McConnell's Mill State Park
Tours of the restored rolling gristmill and covered bridge at McConnell's Mill state park are only part of the adventure. There is also striking scenery, gorgeous hiking trails, whitewater boating and two rock climbing and rapelling areas.
Meadowcroft Museum of Rural Life
This wonderful, off-the-beaten-path destination recreates the story of life in Western Pennsylvania over the past 16,000 years. Explore a charming 19th century village or the internationally-known archaeological dig at the Meadowcroft Rockshelter, where the first Americans lived over 16,000 years ago.
This tudor style house with octagonal tower and battlements has 22 furnished rooms showing the stages of change from trading post to castle. Learn about tours and upcoming events.
Old Bedford Village
This Bedford County living history museum and Native American settlement helps visitors experience what pioneer life was like in 18th and 19th century Pennsylvania. Tour the log cabins and exhibits, or enjoy military and civilian re-enactments, colonial craft demonstrations and classes, and festivals.
Old Economy Village
This six-acre National Historic Landmark in Ambridge, PA, is the restored 19th century home of the Harmonists, a communal Christian society led to Pennsylvania from Germany by George Rapp in search of religious, social and economic freedom. Restored buildings and more than 16,000 preserved artifacts tell their story.
Oliver Miller Homestead
This old stone farmhouse, nestled among the trees at South Park in Allegheny County, is a pioneer landmark and Whiskey Rebellion site.

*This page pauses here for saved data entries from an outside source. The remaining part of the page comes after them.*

Relaxed structures from a DFT study of HNMe2 adsorbed on bare cubic TaN(100), distorted

They can include metastable forms and reference structures, such as a clean host or a free molecule. Learned potentials proposed many of the starting structures, and made any amorphous part.

A slab (C2H7N49Ta48), relaxed in r2SCAN+rVV10 with the first 32 atoms held:
106
Lattice="12.4087 0 0 0 12.4087 0 0 0 26" pbc="T T F"
N 0 0 5
N 3.102 0 5
N 6.204 0 5
N 9.306 0 5
Ta 1.551 1.551 5
Ta 4.653 1.551 5
Ta 7.755 1.551 5
Ta 10.858 1.551 5
N 0 3.102 5
N 3.102 3.102 5
N 6.204 3.102 5
N 9.306 3.102 5
Ta 1.551 4.653 5
Ta 4.653 4.653 5
Ta 7.755 4.653 5
Ta 10.858 4.653 5
N 0 6.204 5
N 3.102 6.204 5
N 6.204 6.204 5
N 9.306 6.204 5
Ta 1.551 7.755 5
Ta 4.653 7.755 5
Ta 7.755 7.755 5
Ta 10.858 7.755 5
N 0 9.306 5
N 3.102 9.306 5
N 6.204 9.306 5
N 9.306 9.306 5
Ta 1.551 10.858 5
Ta 4.653 10.858 5
Ta 7.755 10.858 5
Ta 10.858 10.858 5
N 4.597 1.37 7.096
N 10.84 1.382 7.144
N 1.603 1.74 7.103
N 7.768 1.715 7.144
Ta 9.443 3.111 7.114
N 1.592 4.466 7.094
N 7.75 4.482 7.146
N 10.855 4.825 7.144
N 4.639 4.85 7.072
Ta 9.164 6.193 7.116
N 4.611 7.564 7.101
N 10.844 7.582 7.144
N 1.609 7.935 7.107
N 7.776 7.927 7.132
Ta 9.453 9.31 7.114
N 1.599 10.667 7.102
N 7.762 10.679 7.146
N 4.603 11.044 7.102
N 10.856 11.028 7.145
Ta 9.164 12.397 7.113
Ta 0.149 0.001 7.189
Ta 2.881 -0.001 7.161
Ta 3.322 3.124 7.177
Ta 6.05 3.107 7.218
Ta 12.321 3.101 7.227
Ta 0.153 6.206 7.189
Ta 2.899 6.194 7.168
Ta 3.322 9.302 7.16
Ta 6.058 9.302 7.194
Ta 12.327 9.303 7.228
Ta 6.29 12.402 7.224
Ta 6.291 6.197 7.253
Ta 4.778 1.445 9.213
Ta 7.631 1.421 9.241
Ta 1.427 1.634 9.223
Ta 10.985 1.667 9.241
Ta 10.981 4.536 9.242
Ta 1.416 4.572 9.214
Ta 7.647 7.646 9.235
Ta 4.787 7.683 9.225
Ta 1.427 7.844 9.224
Ta 10.988 7.872 9.241
Ta 10.987 10.741 9.243
Ta 1.434 10.778 9.221
Ta 4.778 10.933 9.224
Ta 7.63 10.968 9.244
N 9.32 3.097 9.345
Ta 4.727 4.682 9.304
Ta 7.636 4.777 9.254
N 3.061 6.214 9.342
N 9.301 12.404 9.347
N 3.119 3.081 9.374
N 9.305 6.2 9.353
N 3.14 9.309 9.362
N 9.32 9.309 9.351
N 3.067 12.404 9.361
N 12.378 0 9.542
N 6.263 3.083 9.529
N 12.38 6.207 9.541
N 6.242 9.305 9.55
N 0.02 3.103 9.932
N 6.207 6.227 9.901
N 0.023 9.309 9.929
N 6.187 12.401 9.944
N 4.61 4.582 11.643
H 5.436 5.151 11.839
H 5.732 2.82 11.924
H 3.355 6.265 11.87
H 3.963 2.616 11.983
H 2.545 4.696 12.015
C 4.798 3.26 12.27
C 3.453 5.255 12.262
H 4.815 3.343 13.361
H 3.555 5.281 13.351

A slab (C2H7N49Ta48), relaxed in r2SCAN+rVV10 with the first 32 atoms held:
106
Lattice="12.4087 0 0 0 12.4087 0 0 0 26" pbc="T T F"
N 0 0 5
N 3.102 0 5
N 6.204 0 5
N 9.306 0 5
Ta 1.551 1.551 5
Ta 4.653 1.551 5
Ta 7.755 1.551 5
Ta 10.858 1.551 5
N 0 3.102 5
N 3.102 3.102 5
N 6.204 3.102 5
N 9.306 3.102 5
Ta 1.551 4.653 5
Ta 4.653 4.653 5
Ta 7.755 4.653 5
Ta 10.858 4.653 5
N 0 6.204 5
N 3.102 6.204 5
N 6.204 6.204 5
N 9.306 6.204 5
Ta 1.551 7.755 5
Ta 4.653 7.755 5
Ta 7.755 7.755 5
Ta 10.858 7.755 5
N 0 9.306 5
N 3.102 9.306 5
N 6.204 9.306 5
N 9.306 9.306 5
Ta 1.551 10.858 5
Ta 4.653 10.858 5
Ta 7.755 10.858 5
Ta 10.858 10.858 5
N 4.595 1.37 7.107
N 10.837 1.379 7.131
N 1.591 1.743 7.1
N 7.769 1.723 7.143
Ta 9.449 3.112 7.116
N 1.564 4.455 7.071
N 7.758 4.481 7.144
N 4.611 4.839 7.096
N 10.861 4.825 7.144
Ta 9.169 6.195 7.114
N 4.601 7.565 7.102
N 10.845 7.59 7.145
N 1.607 7.936 7.096
N 7.772 7.924 7.144
Ta 9.449 9.317 7.113
N 1.601 10.671 7.102
N 7.757 10.686 7.146
N 4.604 11.048 7.102
N 10.85 11.035 7.146
Ta 9.16 12.404 7.114
Ta 0.145 0.003 7.194
Ta 2.882 0.004 7.16
Ta 6.286 0.003 7.228
Ta 3.304 3.111 7.168
Ta 6.051 3.099 7.189
Ta 0.154 6.199 7.219
Ta 2.882 6.182 7.176
Ta 6.292 6.204 7.227
Ta 3.322 9.306 7.16
Ta 6.055 9.306 7.189
Ta 12.323 9.313 7.224
Ta 12.32 3.11 7.254
Ta 7.624 1.435 9.241
Ta 4.776 1.464 9.224
Ta 1.417 1.619 9.223
Ta 10.964 1.659 9.234
Ta 4.788 4.736 9.216
Ta 7.632 4.769 9.241
Ta 7.629 7.639 9.241
Ta 4.777 7.674 9.222
Ta 1.427 7.859 9.212
Ta 10.983 7.883 9.243
Ta 10.983 10.745 9.244
Ta 1.426 10.782 9.224
Ta 4.769 10.937 9.221
Ta 7.625 10.974 9.243
N 3.142 3.093 9.343
Ta 10.972 4.53 9.252
Ta 1.477 4.623 9.302
N 9.293 6.209 9.346
N 9.312 9.31 9.347
N 9.306 3.105 9.353
N 3.086 6.224 9.371
N 3.136 9.31 9.362
N 3.064 12.407 9.363
N 9.292 12.405 9.351
N 6.233 3.1 9.541
N 12.35 6.221 9.535
N 6.235 9.306 9.543
N 12.37 0 9.551
N 12.404 3.08 9.891
N 6.184 6.204 9.93
N 0.018 9.313 9.943
N 6.179 12.406 9.929
N 1.556 4.727 11.64
H 0.649 4.29 11.817
H 2.513 2.866 11.911
H 0.708 6.638 11.881
H 2.486 6.572 11.998
H 3.567 4.278 12.06
C 2.575 3.884 12.292
C 1.555 6.066 12.258
H 1.484 5.994 13.348
H 2.441 3.883 13.378

A slab (C2H7N49Ta48), relaxed in r2SCAN+rVV10 with the first 32 atoms held:
106
Lattice="12.4087 0 0 0 12.4087 0 0 0 26" pbc="T T F"
N 0 0 5
N 3.102 0 5
N 6.204 0 5
N 9.306 0 5
Ta 1.551 1.551 5
Ta 4.653 1.551 5
Ta 7.755 1.551 5
Ta 10.858 1.551 5
N 0 3.102 5
N 3.102 3.102 5
N 6.204 3.102 5
N 9.306 3.102 5
Ta 1.551 4.653 5
Ta 4.653 4.653 5
Ta 7.755 4.653 5
Ta 10.858 4.653 5
N 0 6.204 5
N 3.102 6.204 5
N 6.204 6.204 5
N 9.306 6.204 5
Ta 1.551 7.755 5
Ta 4.653 7.755 5
Ta 7.755 7.755 5
Ta 10.858 7.755 5
N 0 9.306 5
N 3.102 9.306 5
N 6.204 9.306 5
N 9.306 9.306 5
Ta 1.551 10.858 5
Ta 4.653 10.858 5
Ta 7.755 10.858 5
Ta 10.858 10.858 5
N 4.597 1.37 7.096
N 10.841 1.382 7.144
N 1.603 1.741 7.102
N 7.768 1.716 7.146
Ta 9.444 3.111 7.114
N 1.593 4.467 7.096
N 7.751 4.481 7.144
N 10.854 4.826 7.144
N 4.64 4.851 7.071
Ta 9.164 6.194 7.116
N 4.613 7.563 7.1
N 10.844 7.583 7.143
N 1.609 7.936 7.107
N 7.775 7.927 7.131
Ta 9.453 9.31 7.114
N 1.6 10.667 7.102
N 7.763 10.68 7.146
N 4.603 11.044 7.102
N 10.855 11.028 7.146
Ta 9.163 12.398 7.113
Ta 0.148 0 7.189
Ta 2.881 0 7.16
Ta 3.322 3.125 7.175
Ta 6.05 3.107 7.219
Ta 12.321 3.102 7.228
Ta 0.153 6.207 7.189
Ta 2.9 6.195 7.168
Ta 3.322 9.302 7.159
Ta 6.058 9.303 7.194
Ta 12.327 9.303 7.228
Ta 6.29 12.402 7.224
Ta 6.293 6.196 7.254
Ta 4.777 1.448 9.212
Ta 7.629 1.424 9.243
Ta 1.427 1.632 9.221
Ta 10.983 1.667 9.24
Ta 10.981 4.537 9.241
Ta 1.415 4.57 9.216
Ta 7.649 7.647 9.233
Ta 4.787 7.688 9.222
Ta 1.428 7.842 9.224
Ta 10.989 7.871 9.241
Ta 10.988 10.741 9.243
Ta 1.435 10.777 9.221
Ta 4.778 10.933 9.224
Ta 7.63 10.97 9.244
N 9.32 3.098 9.346
Ta 4.726 4.682 9.302
Ta 7.641 4.775 9.252
N 3.062 6.213 9.343
N 9.3 12.405 9.346
N 3.118 3.082 9.371
N 9.307 6.201 9.353
N 3.14 9.308 9.364
N 9.321 9.309 9.351
N 3.067 12.405 9.362
N 12.377 0 9.543
N 6.263 3.085 9.536
N 12.38 6.206 9.541
N 6.242 9.306 9.551
N 0.02 3.102 9.929
N 6.208 6.225 9.887
N 0.024 9.308 9.929
N 6.186 12.402 9.944
N 4.654 4.577 11.639
H 5.576 4.981 11.813
H 5.435 2.636 11.873
H 3.763 6.47 11.915
H 3.661 2.764 12
H 2.662 5.096 12.071
C 4.61 3.238 12.255
C 3.669 5.454 12.297
H 4.692 3.305 13.345
H 3.81 5.452 13.382

A slab (C2H7N49Ta48), relaxed in r2SCAN+rVV10 with the first 32 atoms held:
106
Lattice="12.4087 0 0 0 12.4087 0 0 0 26" pbc="T T F"
N 0 0 5
N 3.102 0 5
N 6.204 0 5
N 9.306 0 5
Ta 1.551 1.551 5
Ta 4.653 1.551 5
Ta 7.755 1.551 5
Ta 10.858 1.551 5
N 0 3.102 5
N 3.102 3.102 5
N 6.204 3.102 5
N 9.306 3.102 5
Ta 1.551 4.653 5
Ta 4.653 4.653 5
Ta 7.755 4.653 5
Ta 10.858 4.653 5
N 0 6.204 5
N 3.102 6.204 5
N 6.204 6.204 5
N 9.306 6.204 5
Ta 1.551 7.755 5
Ta 4.653 7.755 5
Ta 7.755 7.755 5
Ta 10.858 7.755 5
N 0 9.306 5
N 3.102 9.306 5
N 6.204 9.306 5
N 9.306 9.306 5
Ta 1.551 10.858 5
Ta 4.653 10.858 5
Ta 7.755 10.858 5
Ta 10.858 10.858 5
Ta 2.887 0.013 7.149
N 4.601 1.369 7.105
N 10.837 1.379 7.136
N 7.764 1.719 7.14
N 1.565 1.753 7.109
Ta 9.448 3.115 7.128
N 1.556 4.45 7.103
N 7.749 4.479 7.134
N 4.606 4.832 7.107
N 10.861 4.822 7.115
Ta 9.161 6.189 7.117
N 4.593 7.56 7.105
N 10.838 7.589 7.139
N 1.606 7.939 7.099
N 7.776 7.922 7.148
Ta 9.452 9.319 7.114
N 1.602 10.675 7.104
N 7.755 10.682 7.142
N 4.603 11.044 7.106
N 10.851 11.036 7.15
Ta 9.155 12.401 7.114
Ta 0.14 0.004 7.205
Ta 6.286 -0.001 7.23
Ta 3.3 3.101 7.155
Ta 6.051 3.098 7.19
Ta 0.137 6.202 7.214
Ta 2.885 6.185 7.155
Ta 6.284 6.207 7.228
Ta 3.32 9.303 7.157
Ta 6.06 9.299 7.193
Ta 12.323 9.31 7.226
Ta 12.276 3.11 7.274
Ta 7.622 1.434 9.241
Ta 1.462 1.548 9.211
Ta 4.77 1.474 9.221
Ta 10.96 1.637 9.225
Ta 1.466 4.646 9.202
Ta 4.761 4.734 9.221
Ta 7.603 4.774 9.236
Ta 7.618 7.644 9.247
Ta 4.763 7.675 9.223
Ta 1.435 7.843 9.217
Ta 10.985 7.896 9.245
Ta 1.429 10.788 9.223
Ta 10.981 10.753 9.247
Ta 4.765 10.94 9.225
Ta 7.627 10.97 9.241
N 9.285 3.086 9.331
Ta 10.942 4.547 9.308
N 9.31 9.312 9.347
N 3.134 3.103 9.351
N 3.059 6.217 9.395
N 9.284 6.203 9.353
N 3.134 9.31 9.359
N 3.065 12.397 9.39
N 9.294 12.406 9.354
N 6.223 3.102 9.543
N 12.37 6.228 9.534
N 6.229 9.307 9.546
N 12.371 12.404 9.585
N 0.085 3.077 9.732
N 6.174 6.206 9.93
N 0.026 9.312 9.924
N 6.178 12.407 9.922
N 10.739 4.724 11.63
H 10.256 5.624 11.65
H 8.897 3.707 11.822
H 0.181 5.675 11.953
H 10.328 2.753 12.231
C 9.871 3.742 12.308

Pennsylvania Trolley Museum
Just 30 minutes south of Pittsburgh, you can climb aboard a restored streetcar and head out for a scenic 4-mile ride into the past. Almost 50 historic trolleys from various eras are on display in the museum.
Senator John Heinz Pittsburgh Regional History Center
Located in the Strip District, the John Heinz History Center brings 250 years of Western Pennsylvania to life. Step inside a 1790s log cabin. Discover how immigrants shaped this region. Uncover the myths of the Underground Railroad and climb aboard a 1940s Pittsburgh trolley. There's plenty here for young kids too, including Discovery Place with special hands-on history exhibits and games.
Rachel Carson Homestead
The birthplace and childhood home of ecologist and author Rachel Carson (1907-1964), whose 1962 best-seller Silent Spring helped launch the modern environmental movement. Visit and experience first-hand the surroundings that made Rachel Carson a fierce and poetic defender of the natural world.
The National Road
The road which built this nation, the National Road is the most historic transportation corridor in the United States. George Washington and Daniel Boone were among its first travelers. Travel the portion which crosses southwestern Pennsylvania, and enjoy its scenic vistas, historic homes and toll houses.
The Pennsylvania Lumber Museum
Experience the lumberjack lifestyle of yore. Take a tour of the grounds and view the rugged lifestyle of the woodhicks in the re-created logging camp. Every summer, at the annual Bark Peeler's Convention, present-day woodsmen compete in old-fashioned games that test woodcutting strength and skill. Potter County, PA.
Western Pennsylvania Sports Museum
This interactive 20,000 square-foot exhibit, located in the John Heinz Pittsburgh Regional History Center, celebrates the rich sports legends and traditions of Western Pennsylvania. Explore interactive kiosks and exhibits, watch historic videos, and view historic artifacts including old Pirates banners and Franco Harris' Immaculate Reception shoes.
Woodville Plantation - Neville House
The only surviving 18th-century mansion house and garden in Allegheny County, Woodville Plantation was the home of John Neville, collector of the hated federal excise tax on whiskey, and a major target in the Whiskey Rebellion of 1794.